EXERCISE TEXT »
/---
Metropolitan PEEL 2018
Legitimacy
How legitimately does the force treat the public and its workforce?
To what extent does the force treat all of the people it serves with fairness and respect?
The force has a culture of treating people with fairness and respect. It is clear that fair treatment and decision making are important. It makes sure that its workforce understands this. It is good at helping people engage with the force and removing barriers. It finds new ways to involve those from harder-to-reach communities. This includes engagement hubs, use of digital platforms and various innovative activities. There has been a significant reduction in public complaints.
Understanding of unconscious bias varies throughout the organisation. This is despite the training the force provides to help the workforce interact well with the public. The force should reinforce this training. It should also make sure that it trains all officers in safety techniques. The force monitors use of force correctly. This is central to officer safety training and additional inputs.
The force’s arrangements for the use and scrutiny of stop and search are positive. But it should make sure that it properly supervises and analyses stop and search records. The introduction of body-worn video devices has given officers more confidence to do stop and search. The force’s innovative ‘walk in an officer’s shoes’ educational exercise is commendable.
Areas for improvement
- The force should ensure that it reinforces awareness of unconscious bias among staff and gives them regular access to guidance to help them to make fair decisions with confidence.
\---
Use the report on the Metropolitan force's legitimacy to answer these questions.
(a) What has seen a significant reduction?
(b) What varies throughout the organisation?
(c) What has given officers more confidence to do stop and search?

MATERIAL PROVIDED »
/---
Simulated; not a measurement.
{"formula": "TmOs2Si2", "space_group": "I4/mmm", "property": "orbital make-up of the electronic states", "method": {"name": "r²SCAN, with Löwdin's projections of the states", "program": "our DFT code", "known_error": "In our tests on 61 crystals, our DFT code and VASP agreed within 0.05 eV on a centre and 1 point on a share nine times in ten, but another choice of orbitals often changes a share by 10 to 60% of itself, and typically moves a centre by 0.1 eV, or by 0.3 for an early metal's d and 0.7 for a metal's p."}, "notes": ["Our DFT code projects the states on free atoms' orbitals, made orthogonal by Löwdin's method, and our own script averages over energy, so counts and shares are approximate.", "A shell's centre is the mean energy of the middle 80% of its filled states, over all its element's atoms, and its marks are the means around their 10% and 90% points. Its count includes its share of the bonds, so a formally empty shell has one too.", "Energies are from the Fermi level, and states are counted down to −12 eV, or −17 for Tm 5d and Si 3p. A shell may have gaps between its marks, so its centre is a mean and needn't be a level. Weight in a distant band can pull a mark far out, and the centre too.", "Densities of states are of both spins, and are converged to about 5%, except beside narrow peaks and in dips. Those at the Fermi level are averaged over about 0.1 eV, so beside a steep edge they take in its tail.", "The rest of the states lies in shells that aren't named, such as most elements' outer s, or in no orbital, as between the atoms. Most metals' empty p shells aren't projected on, so their neighbours' counts and shares take in part of that weight.", "The d shell of Tm is wide enough to take in part of the neighbours' states, so its weight in the filled states and at the Fermi level can be too high.", "These states are calculated without spin–orbit coupling, which would split Os 5d.", "The remaining notes are on the crystal's structure and ground state.", "Tm is calculated as trivalent, with its 4f electrons held in the core, so their moment and levels are left out. Its PAW file is pslibrary's, regenerated with an added f projector that was set by agreement with VASP.", "The ground state's values with spin–orbit coupling are our DFT code's without it, plus the changes that VASP finds in r²SCAN, since our DFT code can't add it with our PAW files that hold 4f electrons in the core."], "structure": {"cell": {"a": 4.149, "c": 9.508}, "sites": [["Tm", "2a", 0, 0, 0], ["Os", "4d", 0, 0.5, 0.25], ["Si", "4e", 0, 0, 0.372]], "relaxed_in": "r²SCAN", "starting_structure": "a calculated one from the Materials Project"}, "values": {"filled_shells": {"Tm 5d": {"electrons_per_atom": 2.0, "centre_eV": -3.02, "lower_mark_eV": -8.2, "upper_mark_eV": -0.3}, "Os 5d": {"electrons_per_atom": 7.3, "centre_eV": -2.73, "lower_mark_eV": -5.7, "upper_mark_eV": -0.7}, "Si 3p": {"electrons_per_atom": 2.8, "centre_eV": -4.1, "lower_mark_eV": -7.0, "upper_mark_eV": -1.5}}, "states_at_the_fermi_level_per_eV_per_atom": 0.53, "mean_states_per_eV_per_atom_in_ranges_from_the_fermi_level": {"−1.5 to 0 eV": 0.73, "−0.3 to 0 eV": 0.68, "0 to 0.3 eV": 0.44, "0 to 1.5 eV": 0.31}, "shares_at_the_fermi_level_percent": {"Os 5d": 54, "Tm 5d": 22, "Si 3p": 11, "the rest": 12}, "states_at_the_fermi_level_per_eV_per_atom_of_its_element": {"Tm 5d": 0.58, "Os 5d": 0.71, "Si 3p": 0.15}}, "ground_state": {"method": "r²SCAN", "program": "our DFT code", "energy_above_hull_meV_per_atom": 0, "magnetic_order_without_4f_moments": "none"}, "notes_on_the_results": {"notes": ["Within 1.5 eV of the Fermi level the density of states, per eV and atom and averaged over about 0.1 eV, is highest (0.96) at −1.35 eV. It stays above half of that from −2.83 to −0.53 eV, which reaches beyond those 1.5 eV. Within 1.5 eV of the Fermi level it is lowest (0.23) at +1.00 eV."]}, "run_times": {"this_property": ["Our DFT code, r²SCAN single point with density of states (5 atoms, 9×9×9 k-mesh, 17×17×17 k-mesh for the density of states): 22 s on 4 vCPUs (AMD EPYC)."]}}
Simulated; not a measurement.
{"formula": "CaCo4O8", "space_group": "C2/m", "property": "relaxed structure and formation energy", "method": {"name": "r²SCAN+U (U = 2.3 eV on Co)", "program": "dft", "known_error": "On oxides and halides with a U in our tests, it missed measured formation enthalpies by 0.03 eV per atom and volumes by 1% on average. Its competing phases and elements may have used any of our builds. Put on one zero, their energies agreed within 0.13 meV per atom in nine of ten, but about one magnetic run in fifty ended in another state."}, "notes": ["A learned potential took the relaxation's first steps, and DFT finished it. No distortion of lower symmetry was looked for, except any that an order of spins or orbitals brings, so the crystal may be unstable against one.", "The hull is built from a list of measured and predicted phases of these elements, in the same method. Most of those were relaxed by a learned potential and then loosely by DFT, which in a few left the potential's cell as it was.", "The energies of the metals with a U, and of O₂, F₂ and Cl₂, each have a shift that is fitted to measured formation enthalpies.", "A label such as Co1 counts that element's sites, in the structure's order.", "The formation energy is relative to fcc Ca, Co's fitted energy and O₂'s fitted energy.", "The relaxed crystal is itself among the listed phases, one from the Materials Project.", "In our tests on oxides, the gap in r²SCAN with a U missed measured ones by 0.5 eV on average, and was about as often too wide as too narrow.", "r²SCAN+U can choose the wrong magnetic order, or give one to a crystal that really has none."], "caution": "Some of these results are doubtful; see the notes after them.", "values": {"formation_energy_eV_per_atom": -1.404, "energy_above_hull_meV_per_atom": 79, "band_gap_eV": 0.64, "gap_is_direct": false, "least_direct_gap_eV": 0.83, "density_g_per_cm3": 5.63, "volume_Å3_per_atom": 9.15, "magnetic_order": "antiferromagnetic", "kind_of_order_is_decided_in_this_method": true, "net_moment_μB_per_formula_unit": 0.0, "dimensions_of_bonding": 3, "is_polar": false, "nearest_neighbours_Å": {"Co–O": 1.77, "Ca–O": 2.53}, "neighbours": {"Ca": "10 O (2 at 2.53, 4 at 2.60 and 4 at 2.68 Å)", "Co1 and Co2": "6 O at 1.77 to 1.93 Å [CoO₆ octahedron, angles 81 to 102°]", "O1": "3 Co (1 at 1.84 and 2 at 1.87 Å) and 1 Ca at 2.53 Å", "O2 and O3": "3 Co at 1.88 to 1.93 Å and 2 Ca at 2.60 to 2.68 Å", "O4": "3 Co (1 at 1.77 and 2 at 1.84 Å)"}, "shortest_distances_of_other_pairs_Å": {"Co–Co": 2.79, "Ca–Ca": 2.87, "Ca–Co": 3.24}, "lowest_mixture_of_other_formulas": [{"formula": "CaCo3O6", "space_group": "C2", "share_of_atoms": 0.769, "formation_energy_eV_per_atom": -1.622, "structure_is_from": "our own calculations"}, {"formula": "Co3O4", "space_group": "Fd-3m", "share_of_atoms": 0.179, "formation_energy_eV_per_atom": -1.309, "structure_is_from": "the Materials Project"}, {"formula": "O2", "share_of_atoms": 0.051}], "energy_above_that_mixture_meV_per_atom": 79}, "structure": {"cell": {"a": 12.432, "b": 2.866, "c": 8.7, "beta": 129.83}, "sites": [["Ca", "2a", 0, 0, 0], ["Co", "4i", 0.1407, 0, 0.4676], ["Co", "4i", 0.3355, 0, 0.1786], ["O", "4i", 0.0456, 0, 0.7556], ["O", "4i", 0.299, 0, 0.9327], ["O", "4i", 0.3407, 0, 0.6614], ["O", "4i", 0.3701, 0, 0.4097]], "relaxed_in": "r²SCAN+U (U = 2.3 eV on Co)", "before_relaxation": {"source": "a calculated one from the Materials Project", "space_group": "Cm", "cell": {"a": 12.668, "b": 2.909, "c": 8.821, "beta": 130.68}, "sites": [["Ca", "2a", 0, 0, 0], ["Co", "2a", 0.125, 0, 0.4506], ["Co", "2a", 0.3184, 0, 0.1614], ["Co", "2a", 0.6468, 0, 0.7999], ["Co", "2a", 0.8401, 0, 0.5106], ["O", "2a", 0.0281, 0, 0.7322], ["O", "2a", 0.2806, 0, 0.9149], ["O", "2a", 0.3247, 0, 0.6408], ["O", "2a", 0.3478, 0, 0.3874], ["O", "2a", 0.6189, 0, 0.5754], ["O", "2a", 0.6381, 0, 0.3148], ["O", "2a", 0.6821, 0, 0.0462], ["O", "2a", 0.9361, 0, 0.2286]]}}, "notes_on_the_results": {"notes": ["The crystal's relaxation began in space group Cm with 13 atoms in the primitive cell, and ended within 0.03 Å of the higher symmetry of space group C2/m.", "Through its 10 O, Ca shares faces with 2 Ca and 2 Co, edges with 6 Co, and corners with 12 Co. Through its 6 O, Co1 shares a face with 1 Ca, edges with 4 Co, and corners with 4 Ca and 4 Co (Co–O–Co 123 to 127°). Through its 6 O, Co2 shares edges with 3 Ca and 4 Co, and corners with 2 Ca and 4 Co (Co–O–Co 123 to 127°).", "Another structure of this formula, one from the Materials Project in space group C2/m too but 25% larger in volume, lies 41 meV per atom below the crystal. That structure has a formation energy of −1.445 eV per atom and 11.5 Å³ per atom, and is listed with 13 atoms in its primitive cell. On its own mesh of k-points, that structure's gap is 1.4 eV in r²SCAN+U (a full calculation may find another magnetic order, and a gap that differs by about 1 eV).", "Occupations of the d shells' natural orbitals, out of 1 for each spin, with U = 2.3 eV on Co: Co1, majority 0.99 × 2, 0.98, 0.38, 0.36 and minority 0.99, 0.92, 0.90, 0.38, 0.35; Co2, majority 0.99 × 3, 0.42, 0.41 and minority 0.99 × 2, 0.67, 0.40, 0.36.", "The electrons with a U may settle in several states, and this is the lowest that a search found in this cell.", "The band gap is indirect, from the zone-boundary point k = (1, 0, 0) to Γ. The least direct gap lies at a point near k = (0.55, 0, 0.15). Here k is in the reciprocal axes of the conventional cell."]}, "run_times": {"relaxation_and_ground_state": ["The learned potential PET-OMat, first guess at the structure, which DFT may not use (13 atoms): 9 s on 4 vCPUs (AMD EPYC).", "r²SCAN+U single point, 16 runs (13 atoms): from 10 s (48 k-points, spin-polarised, light settings) to 67 s (81 k-points, spin-polarised) on 4 vCPUs (AMD EPYC), summing to 7.9 min.", "r²SCAN+U single point, 12 runs (spin-polarised): from 12 s (26 atoms, 48 k-points, light settings) to 29 s (26 atoms, 96 k-points, light settings) on 16 vCPUs (AMD EPYC), summing to 4.0 min.", "r²SCAN+U search for the lowest filling of the orbitals, 3 runs (13 atoms, 24 k-points, spin-polarised, light settings): 23 s to 7.9 min each on 4 vCPUs (AMD EPYC), summing to 12 min.", "r²SCAN+U relaxation, 9 runs: from 18 s (13 atoms, 160 k-points, 9 steps) to 2.2 min (13 atoms, 288 k-points, spin-polarised, 22 steps) on 16 vCPUs (AMD EPYC), summing to 6.5 min.", "r²SCAN+U single point, 2 runs (26 atoms, 48 k-points, spin-polarised, light settings): 53 to 55 s each on 16 vCPUs (AMD EPYC).", "r²SCAN+U single point with band energies, 3 runs (13 atoms, 324 k-points, spin-polarised): from 17 s (bands at 29 k-points) to 40 s (bands at 309 k-points) on 16 vCPUs (AMD EPYC), summing to 80 s.", "Together these used 5.0 vCPU-hours."]}}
\---
ANSWER BOX »
(a) Public complaints.
(b) Understanding of unconscious bias.
(c) The introduction of body-worn video devices.